That’s the view of acting director of the Australian Centre for Agriculture and Law at UNE, Associate Professor Amanda Kennedy.

“The regulatory framework for mining development fails to meet public expectations, and communities locally and nationally are feeling disenfranchised,” she said.

“Non-local people are saying that they also have a horse in this race, that these issues are of national significance, and that they want to be recognised as stakeholders too.”

Thousands of protestors gathered in Sydney, Melbourne, Perth, Brisbane and other Queensland centres recently to oppose the mine proposed for the Galilee Basin.

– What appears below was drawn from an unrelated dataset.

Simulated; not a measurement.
{"material": "amorphous Hf₆₄Si₂₂Zr₁₄ oxide", "family": "optical oxide films and glasses", "design": {"base": "Hf", "second": "Zr", "second_percent": 14, "third": "Si", "third_percent": 22, "fourth": null, "fourth_percent": 0}, "nominal_atomic_percent": {"Hf": 21.33, "O": 66.67, "Si": 7.33, "Zr": 4.67}, "method": "One cell of this glass, which learned potentials quenched from the melt and DFT then relaxed. One cell's values scatter about the glass's. Springs kept the hot anions from pairing. So fast a quench leaves more disorder than a real glass has, and the composition may really crystallise or unmix. VASP then calculated the cells in r²SCAN+rVV10 at one k-point, without spin. A cell counts as relaxed if no force is over 0.15 eV/Å. A learned potential proposes how the ions follow a strain or a field, and directions in which it slides are pinned. That can leave one cell's modulus a fifth too high. The moduli are Voigt's averages, an upper bound. Neighbours are counted within 1.32 times the cation's usual distance to its three nearest anions, and their means are over the cations. The mean bond length averages each kind of bond's median. The formation energy is from the elements' crystals and molecules, whose runs had their own cutoff and k-meshes, with no correction. The electrons' responses are plain r²SCAN's. The spectrum is of independent electrons on a finer mesh, with the empty bands raised by HSE06's shift. Tauc's line is fitted where α is 30,000 to 200,000 per cm, and no gap is given where it ends well below the cells' lowest transitions. The index is at 633 nm, from ε∞ in a finite field, with that spectrum's dispersion.", "check_against_measurements": {"summary": "Against measurements on dense films and bulk glasses of oxides and oxynitrides, this method's mean error, and its root-mean-square error in a change, were: density 1% low and 5% (45 cases); Young's modulus 18% low and 21% (29 cases); index 1% high and 3% (34 cases); dielectric constant κ 3% low and 37% (76 cases); Tauc gap 13% low and 23% (31 cases, and 1 with no value). Over amorphous materials of all sorts, they were 1% high and 2% for 50 bond lengths, and 1% high and 13% for 53 coordination numbers. No formation energy or thermal conductivity was compared.", "properties": {"density": {"bar": "met", "least_change_taken_as_resolved": "12%"}, "Young's modulus": {"bar": "missed, with an error in a change of 21% (23% among films), against a bar of 11% and 64% for predicting no change", "least_change_taken_as_resolved": "26%"}, "refractive index": {"bar": "missed, with an error in a change of 4.1% among films, against a bar of 3.5% and 19% for predicting no change", "least_change_taken_as_resolved": "7%"}, "dielectric constant κ": {"bar": "missed, with an error in a change of 37% (45% among films), against a bar of 15% and 90% for predicting no change", "least_change_taken_as_resolved": "57%"}, "Tauc gap": {"bar": "missed, with an error in a change of 23%, against a bar of 9% and 39% for predicting no change", "least_change_taken_as_resolved": "26%"}, "mean bond length": {"bar": "missed, with an error in a change of 2.7% among films, against a bar of 2% and 22% for predicting no change", "least_change_taken_as_resolved": "4%"}, "mean coordination number": {"bar": "missed, with an error in a change of 13% (15% among films), against a bar of 10% and 69% for predicting no change", "least_change_taken_as_resolved": "17%"}}}, "atoms_in_the_cell": {"Hf": 21, "O": 66, "Si": 7, "Zr": 5}, "density_g_per_cm3": 7.155, "youngs_modulus_gpa": 98.747, "mean_coordination": 5.727, "mean_bond_length_angstrom": 2.032, "formation_energy_ev_per_atom": -3.53, "static_dielectric_constant": 17.59, "refractive_index": 1.967, "tauc_gap_ev": 5.571, "bulk_modulus_gpa": 115.698, "shear_modulus_gpa": 36.364, "electronic_dielectric_constant": 3.767, "hse06_gap_between_levels_at_gamma_ev": 5.403, "failures": [], "structure_from_the_learned_potential": {"cubic_cell_side_angstrom": 10.811, "positions_angstrom": {"Hf": [[10.54, 7.529, 6.461], [0.837, 4.901, 9.736], [7.685, 5.817, 3.534], [0.477, 0.584, 2.398], [8.099, 6.197, 9.22], [5.269, 7.748, 9.533], [9.498, 4.147, 7.53], [7.344, 2.434, 9.371], [9.884, 1.297, 6.063], [5.995, 5.722, 6.621], [10.755, 5.602, 2.131], [7.278, 8.82, 5.764], [3.977, 3.78, 8.449], [6.721, 2.606, 5.491], [2.552, 7.233, 1.317], [1.162, 4.773, 5.648], [5.413, 2.511, 1.701], [9.09, 3.066, 1.028], [2.364, 3.268, 1.177], [8.409, 9.737, 8.823], [7.646, 0.4, 2.825]], "O": [[10.242, 10.022, 9.865], [1.863, 8.853, 0.257], [10.61, 3.123, 6.085], [0.055, 3.125, 8.748], [2.078, 5.309, 1.553], [6.602, 7.276, 8.012], [7.796, 5.255, 7.476], [3.946, 10.636, 7.461], [9.25, 7.083, 2.907], [2.925, 1.086, 4.68], [6.203, 5.956, 2.32], [6.573, 6.075, 10.528], [1.955, 4.911, 7.708], [8.905, 8.732, 6.984], [3.798, 8.365, 8.485], [2.124, 0.357, 9.294], [10.058, 5.637, 6.079], [0.595, 4.953, 3.817], [5.464, 2.865, 9.321], [7.131, 2.935, 0.686], [10.212, 9.699, 2.435], [0.937, 8.163, 7.936], [0.862, 7.498, 2.591], [7.665, 9.892, 1.305], [5.343, 3.831, 6.748], [2.261, 10.545, 2.252], [5.132, 9.278, 5.509], [5.951, 0.593, 1.481], [4.724, 4.313, 0.876], [3.709, 1.77, 0.708], [6.675, 10.127, 7.285], [2.001, 6.604, 9.76], [10.37, 8.476, 4.771], [10.197, 5.823, 8.566], [9.33, 1.52, 2.288], [9.564, 0.502, 7.846], [8.899, 4.614, 2.368], [6.982, 6.988, 5.121], [2.525, 3.751, 10.037], [7.647, 9.758, 4.156], [1.711, 6.83, 5.811], [9.199, 1.746, 10.332], [8.521, 4.177, 9.687], [8.323, 1.391, 4.959], [7.044, 4.52, 4.902], [8.022, 2.622, 7.307], [6.485, 2.149, 3.407], [10.687, 6.456, 0.234], [4.785, 9.746, 0.064], [3.813, 3.06, 2.918], [2.213, 9.419, 5.159], [1.41, 0.468, 6.825], [3.625, 7.613, 2.945], [9.084, 7.919, 9.455], [4.417, 6.907, 0.474], [0.181, 3.905, 0.753], [2.666, 3.624, 5.164], [1.445, 2.42, 2.965], [6.837, 8.942, 9.974], [3.023, 2.276, 7.649], [7.056, 0.456, 9.824], [0.329, 0.488, 4.585], [1.01, 1.361, 0.568], [5.472, 1.143, 5.83], [4.25, 6.649, 6.056], [4.527, 5.782, 8.48]], "Si": [[5.26, 10.568, 6.56], [2.735, 2.553, 4.003], [6.436, 10.25, 0.254], [1.778, 0.116, 5.257], [5.485, 5.717, 0.892], [2.706, 0.755, 7.837], [10.352, 8.291, 3.178]], "Zr": [[2.747, 6.849, 7.771], [0.325, 8.104, 9.881], [3.526, 8.011, 4.807], [0.062, 1.16, 9.487], [2.98, 10.687, 0.414]]}}, "structure_relaxed_by_dft": {"cubic_cell_side_angstrom": 10.819, "positions_angstrom": {"Hf": [[10.543, 7.524, 6.464], [0.826, 4.881, 9.744], [7.695, 5.812, 3.528], [0.467, 0.638, 2.392], [8.103, 6.184, 9.237], [5.244, 7.716, 9.508], [9.496, 4.133, 7.533], [7.331, 2.432, 9.39], [9.947, 1.279, 6.068], [6.026, 5.712, 6.594], [10.766, 5.645, 2.128], [7.261, 8.81, 5.769], [3.993, 3.797, 8.429], [6.778, 2.574, 5.481], [2.574, 7.343, 1.347], [1.152, 4.763, 5.649], [5.466, 2.484, 1.74], [9.107, 3.122, 0.996], [2.521, 3.428, 1.208], [8.391, 9.735, 8.808], [7.736, 0.339, 2.781]], "O": [[10.212, 10.01, 9.87], [1.861, 8.881, 0.206], [10.618, 3.129, 6.087], [0.049, 3.12, 8.764], [2.085, 5.427, 1.55], [6.596, 7.262, 7.997], [7.79, 5.234, 7.505], [3.966, 10.672, 7.498], [9.238, 7.112, 2.94], [2.978, 1.059, 4.646], [6.204, 5.891, 2.31], [6.542, 6.021, 10.516], [1.952, 4.899, 7.709], [8.895, 8.712, 6.97], [3.801, 8.37, 8.436], [2.104, 0.37, 9.284], [10.051, 5.632, 6.073], [0.65, 4.986, 3.798], [5.443, 2.858, 9.346], [7.125, 2.999, 0.678], [10.098, 9.797, 2.505], [0.901, 8.16, 7.949], [0.81, 7.59, 2.528], [7.649, 9.812, 1.282], [5.362, 3.833, 6.752], [2.201, 10.498, 2.262], [5.128, 9.282, 5.551], [6.038, 0.603, 1.466], [4.65, 4.303, 0.901], [3.721, 1.772, 0.805], [6.694, 10.135, 7.299], [1.955, 6.611, 9.762], [10.405, 8.503, 4.781], [10.191, 5.815, 8.561], [9.35, 1.575, 2.261], [9.571, 0.477, 7.836], [8.928, 4.634, 2.378], [6.964, 6.977, 5.1], [2.548, 3.78, 10.056], [7.635, 9.749, 4.162], [1.702, 6.83, 5.832], [9.174, 1.749, 10.341], [8.55, 4.168, 9.709], [8.382, 1.356, 4.975], [7.099, 4.502, 4.911], [8.031, 2.614, 7.331], [6.554, 2.098, 3.421], [10.618, 6.427, 0.21], [4.752, 9.785, 0.096], [3.928, 3.117, 3.004], [2.22, 9.413, 5.197], [1.431, 0.489, 6.799], [3.647, 7.661, 2.972], [9.056, 7.922, 9.434], [4.412, 6.913, 0.487], [0.23, 3.91, 0.781], [2.637, 3.579, 5.197], [1.555, 2.433, 2.9], [6.791, 8.94, 9.941], [3.019, 2.291, 7.665], [7.056, 0.449, 9.824], [0.376, 0.524, 4.564], [0.975, 1.255, 0.537], [5.498, 1.15, 5.858], [4.25, 6.614, 6.075], [4.501, 5.799, 8.529]], "Si": [[5.273, 10.582, 6.587], [2.796, 2.548, 4.005], [6.416, 10.234, 0.237], [1.816, 0.113, 5.235], [5.459, 5.699, 0.885], [2.705, 0.769, 7.843], [10.317, 8.353, 3.185]], "Zr": [[2.715, 6.848, 7.792], [0.287, 8.094, 9.891], [3.538, 8.003, 4.847], [0.029, 1.137, 9.503], [2.921, 10.739, 0.422]]}}, "run_times": ["melt and quench on the learned potential PET-MAD-S 1.6 (with VASP's single points, to correct its pressure), 6 runs (99 to 102 atoms): 3,001 to 7,332 s each on 4 vCPUs (AMD EPYC, Intel Xeon).", "r²SCAN+rVV10 relaxation in VASP, 6 runs (99 to 102 atoms): 264 to 947 s each on 16 vCPUs (AMD EPYC, Intel Xeon).", "r²SCAN response to a field in VASP, 4 runs (99 to 102 atoms): 1,048 to 2,249 s each on 16 vCPUs (AMD EPYC, Intel Xeon).", "r²SCAN+rVV10 force constants in VASP, 4 runs (99 to 102 atoms): 539 to 825 s each on 16 vCPUs (AMD EPYC, Intel Xeon).", "r²SCAN+rVV10 elastic constants in VASP, 5 runs (99 to 102 atoms): 759 to 1,982 s each on 16 vCPUs (AMD EPYC, Intel Xeon).", "HSE06 levels in VASP, 4 runs (99 to 102 atoms): 199 to 302 s each on 16 vCPUs (AMD EPYC, Intel Xeon).", "r²SCAN optical spectrum in VASP, 4 runs (99 to 102 atoms): 455 to 639 s each on 16 vCPUs (AMD EPYC, Intel Xeon).", "r²SCAN+rVV10 elastic constants in VASP, with no result: 969 s on 16 vCPUs (AMD EPYC)."]}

Dr Kennedy sees the Adani proposal as the latest hotspot amid escalating concerns over resource scarcity and how best to ensure both environmental and economic sustainability in rural and regional Australia.

“The demands on our land and its resources are only becoming more intense and complex,” she said.

“There are growing fears about whether communities and individuals impacted by resource extraction are meaningfully included in decision-making, how they are treated and, ultimately, whether decision-makers are adequately taking into account impacts upon community and environmental wellbeing.”

Such tensions are all too familiar to Associate Professor Kennedy, who has spent the past four years researching the book Environmental Justice and Land Use Conflict: The governance of mineral and gas resource development.

It explores the issue of environmental justice through the eyes of three communities in conflict over coal, coal gas and shale gas extraction in NSW (the Bulga open-cut coal mine; coal mining on the Liverpool Plains; and CSG in Narrabri Shire) and in Pennsylvania, in the US.

“I found that land-use decision-making processes, in the most part, do little to address the primary concerns of stakeholders in dispute over extractive development,” she said.

“Development approval processes frequently privilege industry interests and marginalise alternative values and concerns, limiting public participation in some instances to written submissions or one-off public hearings.

“Many people I interviewed complained that information about proposed developments was received too late and did not reflect the concerns stakeholders expressed.

“That’s why we ended up seeing farmers and green groups coming together to protest against various coal and coal seam gas developments around the country.

“And that’s why we need simpler and more effective mechanisms for all to have input into decision-making.”

Dr Kennedy said she is seeing similar tensions all over Australia. “Many proposed developments are in rural and regional areas, which have been depressed economically,” she said.

“There is often a conflict between economic revitalisation and the environmental and social impacts at the local, national and global scale.”

The tendency towards labelling protesters as NIMBYs (Not In My Backyard) and ‘greenies’ is also too simplistic.

“We saw this when the Abbott Government attempted to limit standing under the Environmental Protection and Biodiversity Conservation Act, claiming that ‘vigilante’ green groups were trying to sabotage and deliberately disrupt and delay key projects,” Dr Kennedy said.

“This is totally out of step with what is happening in international law.

“Around the world there is a push for increased and enhanced public participation in development decision-making, not less.

“The Adani protests are the latest pushback against the narrowing of the definition of who has a legitimate interest and what should be considered in assessing developments.”

As part of regulatory reform, Dr Kennedy would like to see greater scope for capturing the range of stakeholder concerns.

“Our current land-use decision-making processes do not adequately permit concerns such as the climate change impacts of development, or Adani’s corporate governance practices, to be brought to the table and debated,” she said.

“There is scope for more robust social impact assessments that could better take account of the full range of concerns.”